Page MenuHomePhabricator

Move some of magnus's tools to Trove databases (was: Request increased quota for mix-n-match Toolforge tool)
Closed, ResolvedPublic

Description

Tool Name: mix-n-match
Quota increase requested: +2 CPU
Reason: After the kubernetes move severely limited tool resources, I have moved (almost) all PHP services to Rust. Now all (usual) tool background tasks run from a single Rust job, which uses async/await and therefore deals well with the slow I/O (DB/http GET) involved. However, I find that it does not run at full power due to CPU limitations. So I would like to increase the CPUs to 3 for this single pod. I don't know if that requires changing per-container limits as well as per tool; please do all required.

Event Timeline

Magnus renamed this task from Request increased quota for <Replace Me> Toolforge tool to Request increased quota for mix-n-match Toolforge tool.Nov 21 2022, 2:41 PM

And while I'm at it, I would like to request that the maximum number of database connections be increased to 20. This is mostly for the tool user database, not so much for the DB replicas, in case that makes a difference.

And while I'm at it, I would like to request that the maximum number of database connections be increased to 20. This is mostly for the tool user database, not so much for the DB replicas, in case that makes a difference.

Could you explain a bit why this is needed?

Mentioned in SAL (#wikimedia-cloud) [2022-11-24T12:34:40Z] <arturo> bump CPU quota from 2 to 3 (T323502)

aborrero moved this task from Inbox to Discussion needed on the Toolforge (Quota-requests) board.
aborrero subscribed.

Accepted the CPU quota change. The DB request is pending discussion.

And while I'm at it, I would like to request that the maximum number of database connections be increased to 20. This is mostly for the tool user database, not so much for the DB replicas, in case that makes a difference.

________________________

The task -
Using the Phabricator page about the mix-n-match tool, answer these:
(a) To which language were almost all of the PHP services moved?
(b) What number of database connections is requested as the new maximum?
(c) Which board is named in the line saying that aborrero moved the task from Inbox to Discussion needed?

Dataset extract -
________________________

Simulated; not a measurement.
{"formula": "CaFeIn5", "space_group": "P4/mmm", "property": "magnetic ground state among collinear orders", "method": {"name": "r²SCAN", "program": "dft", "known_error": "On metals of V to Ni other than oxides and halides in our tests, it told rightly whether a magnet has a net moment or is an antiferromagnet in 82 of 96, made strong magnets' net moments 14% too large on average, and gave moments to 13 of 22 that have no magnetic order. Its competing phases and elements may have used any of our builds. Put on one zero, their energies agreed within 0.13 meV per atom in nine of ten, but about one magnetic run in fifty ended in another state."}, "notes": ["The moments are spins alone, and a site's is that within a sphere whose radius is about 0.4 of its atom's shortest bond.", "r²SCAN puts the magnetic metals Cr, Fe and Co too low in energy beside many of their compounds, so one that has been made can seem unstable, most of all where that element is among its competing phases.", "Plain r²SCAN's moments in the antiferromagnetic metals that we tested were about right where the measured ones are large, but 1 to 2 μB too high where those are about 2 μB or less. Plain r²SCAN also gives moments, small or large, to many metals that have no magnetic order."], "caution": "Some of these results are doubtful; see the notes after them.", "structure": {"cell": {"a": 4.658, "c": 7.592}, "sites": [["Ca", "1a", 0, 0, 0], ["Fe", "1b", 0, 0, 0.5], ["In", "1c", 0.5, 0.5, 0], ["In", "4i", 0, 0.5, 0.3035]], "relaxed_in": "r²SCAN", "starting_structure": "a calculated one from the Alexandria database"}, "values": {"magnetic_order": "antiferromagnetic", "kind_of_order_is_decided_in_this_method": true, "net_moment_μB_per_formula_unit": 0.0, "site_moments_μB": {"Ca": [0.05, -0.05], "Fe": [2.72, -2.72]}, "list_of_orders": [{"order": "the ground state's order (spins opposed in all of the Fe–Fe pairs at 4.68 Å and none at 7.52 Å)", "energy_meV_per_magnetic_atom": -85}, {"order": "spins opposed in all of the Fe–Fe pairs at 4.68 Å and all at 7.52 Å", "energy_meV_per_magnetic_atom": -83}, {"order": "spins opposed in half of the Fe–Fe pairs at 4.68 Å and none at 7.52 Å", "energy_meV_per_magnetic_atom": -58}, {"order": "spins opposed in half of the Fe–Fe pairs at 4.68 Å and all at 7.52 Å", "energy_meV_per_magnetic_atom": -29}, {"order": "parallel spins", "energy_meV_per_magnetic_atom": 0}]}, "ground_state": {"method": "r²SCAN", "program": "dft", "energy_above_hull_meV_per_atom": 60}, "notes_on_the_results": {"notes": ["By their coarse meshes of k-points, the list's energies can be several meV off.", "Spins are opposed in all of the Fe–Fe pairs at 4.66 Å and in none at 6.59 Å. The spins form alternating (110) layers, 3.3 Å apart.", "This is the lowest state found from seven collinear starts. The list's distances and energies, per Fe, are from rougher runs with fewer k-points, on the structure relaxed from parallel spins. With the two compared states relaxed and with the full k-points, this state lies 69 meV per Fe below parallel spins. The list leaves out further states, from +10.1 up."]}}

________________________

Finished exercise -
(a) Rust
(b) 20
(c) Toolforge (Quota-requests)